I’m sorry, I consider “introducing” a bill nothing more than talk. And I should have specified at the federal level. State level dems and even Republicans do sometimes accomplish things for the greater good.
One would think it would be a bipartisan idea that a kid with two parents who are addicts should receive some sort of government intervention.
We don’t have bipartisan ideas anymore. Both sides run on hate for their opponent. So they can’t be seen as working with them.
Not really. One side runs on hate. The other side is willing to cross the aisle but won’t compromise to the extreme level the other side demands. Look at the border bill. It was a fair bipartisan compromise, but it wasn’t far enough for the right.
Most democrats run on not being trump. I consider that running on hate. But I could understand if others don’t. As for the border bill… they only floated that because 1… they were pretty sure the Republicans wouldn’t want to give them a win.
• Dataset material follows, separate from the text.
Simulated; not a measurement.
{"material": "C2/c SrGeO₃(10-1) on P2₁/c NdCuS₂(001)", "family": "junctions of semiconductors and insulators", "design": {"substrate": "NdCuS2", "film": "SrGeO3", "fit": 1}, "method": "One abrupt interface between two stoichiometric slabs in vacuum, at 0 K, with the film strained to the substrate. Indices are on the axes of each space group's standard setting. Each crystal was relaxed beforehand in r²SCAN+rVV10 in VASP. The learned potential PET-MAD ranked its faces and endings, and with D3 chose the arrangement, and but for magnetic metals and some other magnets set the film's thinning and inner displacements and each slab's far face, which DFT holds as they are. r²SCAN+rVV10 in our DFT code (PAW, 480 eV, dipole correction) relaxed up to 6 Å on each side of the interface, and the same atoms of each slab alone, for up to three pairs of endings. The values are those of the pair with the highest work of separation less the cost of its two cuts, which is the potential's less what the bare slabs gain in DFT. Band edges are those of the unstrained bulk crystals in HSE06, plus any spin–orbit shift from r²SCAN in VASP, lined up by the atoms' potentials in each slab's middle, and followed to the interface along any field there.", "check_against_measurements": {"summary": "The valence offsets were compared with published measurements on 103 pairs, whatever face was measured, and the conduction offsets on 40, many of them derived from measured gaps. They were 0.91 and 0.93 eV off (root mean square). Half of the valence offsets were within 0.38 eV, but 19 missed by over 1 eV, and the worst by 3.9 eV. Sorted afterwards, those with a face that is said to be made neutral by a partly filled plane, or with a warning of a field, did no better than predicting no change, and those with a gap of over 6 eV were about 1.2 eV off. The work and the dipole are unchecked. About a fifth of the library was added after this comparison: most of its magnets, ordered alloys and semimetals, every crystal of over 24 atoms, and those with Pr, Nd or a noble gas.", "properties": {"valence offset": {"bar": "missed, with a mean error in a change of 0.92 eV, against a bar of 0.35 and 1.76 for predicting no change", "least_change_taken_as_resolved": "0.95 eV"}, "conduction offset": {"bar": "missed, with a mean error in a change of 0.70 eV, against a bar of 0.35 and 1.42 for predicting no change", "least_change_taken_as_resolved": "0.95 eV"}}}, "warnings": ["The 4f electrons of Nd are held in the core, as for a trivalent atom, by pslibrary's PAW files with an added f projector that was set by agreement with VASP.", "In real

And 2… they were trying to woo conservative voters to vote for Biden. It was a win win stunt that they wouldn’t have done if the election wasn’t close.
You do realize there is a difference between hating Trump because he’s a fraudulent criminal and hating everyone who isn’t a white Christian, right?
You do realize there is a similarity between “hating Trump because he’s a fraudulent criminal and hating everyone who isn’t a white Christian” right? It’s hate. And more importantly it is a way to rally people to your side without having to promise to accomplish anything that would move the country forward.
Hating people trying to harm you is justified. Hating people because they are different is not. Trump and MAGA Republicans are an existential threat to this country. Moving the country forward is only an option if it still exists as a representative democracy.
On the other hand some of those “quick fixes” are actually modernizing our gun laws to be like other countries that allow gun ownership. We should put all the work in but calling Universal Background Check and Red Flag quick fixes is like calling a highway lane expansion a quick fix. Yes we need a bus system, but the 2 lane road built in the 1950’s isn’t cutting it anymore either way.
I agree they should still be done. I just want some progress on the root of the problem.
I don’t want to argue against mental health services, i think mental health services could be helpful. However, i do want to point something out here: saying this is a mental health problem really doesn’t make sense. You know a group that has mental health problems? Women. You know who else? Black people. You know who barely do any mass shootings? Either of those groups. We’re not (just) talking mental health issues, we’re talking about people who view “shooting up a school” as an appropriate way to resolve their social grievances. You can help that with mental health services, you can take their power away by blocking easy access to guns, but that’s a pretty big component here as well.
The expression of mental health problems varies widely based on the cause. Societal and cultural pressures are vastly different for different groups. Men in general are 4 times more likely to commit suicide than women for example. Women are twice as likely as men to suffer major depression.hormones also impact the expression of mental illness. Men experiencing depression are more likely to exhibit irritability, sudden anger, increased loss of control, risk-taking, and aggression. Men are also more likely to feel social pressure to deal with their problems alone and are more likely to turn to drugs or alcohol.
This may be the first coherent analysis I’ve ever seen on Lemmy. Every other take on shootings are always 100% asinine comments about guns.
I’m not going to pretend that I don’t have asinine opinions on guns, but there is very little anything but the most authoritarian gun control can do about school shootings without first addressing the social problems behind it. We would be just as likely to get kids building bombs or driving cars through crowds.